You get the pattern. It’s an internal confrontation of our tendency for self-protection and self-preservation. So Jesus begins the beatitude by blessing those who are poor in spirit, and then those who mourn, and then those who are meek, and then those who are hungry and thirsty for righteousness, then those who are merciful.
And then those who are pure in heart…
That if we have any hopes of having a purity of heart, we have to go through and acknowledge when we are poor in spirit,
so that we can begin to mourn,
and step into meekness,
so that we can know how to hunger and thirst for righteousness
and be able to show mercy.
You don’t leave one stage without taking the previous stage with you. You take what you went through and you take it to the next. It’s as if the Lord is showing us the building blocks or the pathway to be mature and what it means to be whole and integrated, a different way of being human – a new creation.
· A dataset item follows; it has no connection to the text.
MnRuAl (P4/nmm)

This crystal was derived from MnFeAl (P4/nmm) by replacing Fe by Ru.

Method
The geometry is from PBEsol (our DFT code, 420 eV cutoff) under symmetry constraints. Values from the hybrid HSE06 (our DFT code), the machine-learned potential PET-OMat-S and rMS-RPBEl (VASP) follow a separate relaxation.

After purity of heart comes peacemakers. The Lord knows we needed that then and we need it now more than ever, because how can we ever become peacemakers if we aren’t at peace with ourselves?
So it begins with us and then works itself outside of us.
The Process of Incarnation
Jesus begins the beatitude with blessing the poor in spirit and ends it with blessing those who are persecuted saying, “theirs is the Kingdom of God.” This whole thing is about cultivating an ongoing and increasing ownership and stewardship of the Kingdom that begins inside of us then works itself outside of us..
It’s a cycle. Each with their own seasons.
A Death and a Resurrection.
It’s the process of incarnation where your life becomes an unfolding story of grace.
You start poor, and then you grow. And you keep growing. Until life happens again. You’re weary, betrayed, tired. You’re back to grief. And you feel like you are back to the beginning. But you’ve actually matured. You’ve gained deeper ownership of the Kingdom inside of you. The breaking enters you into a deeper sense of belonging to yourself so that you can integrate all of your heart, soul, mind, and strength to perfect love.
And then the journey starts again because isn’t that the point of the Gospel?
It’s this transformative and generative journey where you are continually conformed into the image of Christ through the work of the Spirit within you so that you can actually take the command to love God and to love others as yourself a step further – to love others as Christ loved you – to be able to lay your life down for one another.
That’s the journey we are invited to join in. That’s the unfolding story of grace.